By contrast, the Obama administration’s central argument for its Clean Power Plan was that it protected human health as well as the climate. Specifically, it said, it would help avoid between 1,500 and 3,600 premature deaths annually by 2030.

The Clean Power Plan aimed to curb planet-warming greenhouse gases by steering the energy sector away from coal and toward cleaner energy sources like wind and solar. According to its calculations, the decreased coal burning also would reduce other pollutants like sulfur dioxide, which poses respiratory risk, and nitrogen oxides that create ozone, better known as smog, which can damage lung tissue.

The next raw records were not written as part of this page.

Estimates, from a fitted model

Columns: ML-estimated lattice constant a [Å]; ML-estimated atomic volume [Å³/atom]; ML-estimated room-temperature thermal conductivity [W m⁻¹ K⁻¹]; ML-estimated highest phonon frequency [cm⁻¹]
rhombohedral GaSn₀.₀₄Cu₀.₉₆O₂ (R3̄m), 3.14 11.30 5.1 730
tetragonal GaInZnSe₄ (I4̄), 5.61 25.3 2.5 250
tetragonal PdSr₂BaO₅ (P4/mbm), 7.5 15.21 1.7 632
cubic Mn₃Cu₀.₁₆Rh₀.₈₄N₀.₈₇ (Pm3̄m), 3.91 12.20 11 553
hexagonal HfAu₁.₂₄Ga₀.₇₆ (P6̄2m), 6.8 17.81 9 211
rhombohedral TaSe₁.₇₉Te₀.₂₁ (R3m), 3.60 22.4 3.4 280
tetragonal FeCoO₈P₄ (I4₁/amd), 9.1 12.75 3.2 1093
hexagonal BiRhTb (P6̄2m), 7.5 22.2 5.4 183
trigonal YNaSe₂H₂O₉ (P3₂21), 7.7 12.87 1.6 1609
tetragonal Eu₄Te₂O₄F₅ (P4̄2₁c), 4.75 16.63 2.0 571
trigonal Sc₂Cu₃S₆ (P3m1), 4.47 18.29 1.9 389
hexagonal P₃Mo (P6₃/mmc), 5.66 15.24 15 526
Dy0.39Y0.61MnO3 (P63cm), 6.5 12.42 3.4 705
NdMn10V2 (I4/mmm), 8.3 14.11 3.8 324
trigonal FeNbSe (P3̄m1), 3.96 15.79 6.4 302
hexagonal Pt₂Mn₃Tm₃C (P6̄2m), 6.7 17.48 2.9 413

Mr. Obama’s E.P.A. also estimated that, by 2030, the Clean Power Plan would result in 180,000 fewer missed school days per year by children because of ozone-related illnesses. Asthma instances would also drop significantly, according to the analysis.

By contrast Mr. Trump’s analysis finds its plan would see 48,000 new cases of exacerbated asthma and at least 21,000 new missed days of school annually by 2030 because those pollutants would increase in the atmosphere rather than decrease.

“With the Trump dirty power plan we see again that the Trump administration cares more about extending the lives of coal plants than the American people,” said Conrad Schneider, advocacy director of the environmental nonprofit group Clean Air Task Force, an environmental nonprofit group.

The numbers in both the analysis for the Clean Power Plan as well as the Trump plan are derived from an intricate three-part modeling system reviewed by the National Academy of Sciences that the E.P.A. has used for decades to calculate the benefits and drawbacks of pollution regulation.

The premature mortality numbers also draw from a landmark Harvard University study that definitively linked polluted air to premature deaths. The study, known as Six Cities, tracked thousands of people for nearly two decades and ultimately formed the backbone of federal air pollution regulations.

That study itself is now under attack at E.P.A. The agency is considering a separate rule to restrict the use of any study for which raw data cannot be published, as is the case with Six Cities, which is based on the confidential health records of its participants. Scientists overwhelmingly oppose the move, pointing out that participants in long-term health studies typically agree to take part only if their personal health information won’t be made public.

If the E.P.A. finalizes that restriction rule, Mr. Schneider said, it would be able to claim in future studies a far lower premature death rate for the Clean Power Plan replacement because the Harvard study would no longer be taken into account.

The analysis of the new Trump-administration plan does include premature-death scenarios based on studies that are considered less comprehensive than the Harvard study. Those analyses start at the possibility of an extra eight to 25 deaths a year under Mr. Trump’s climate plan.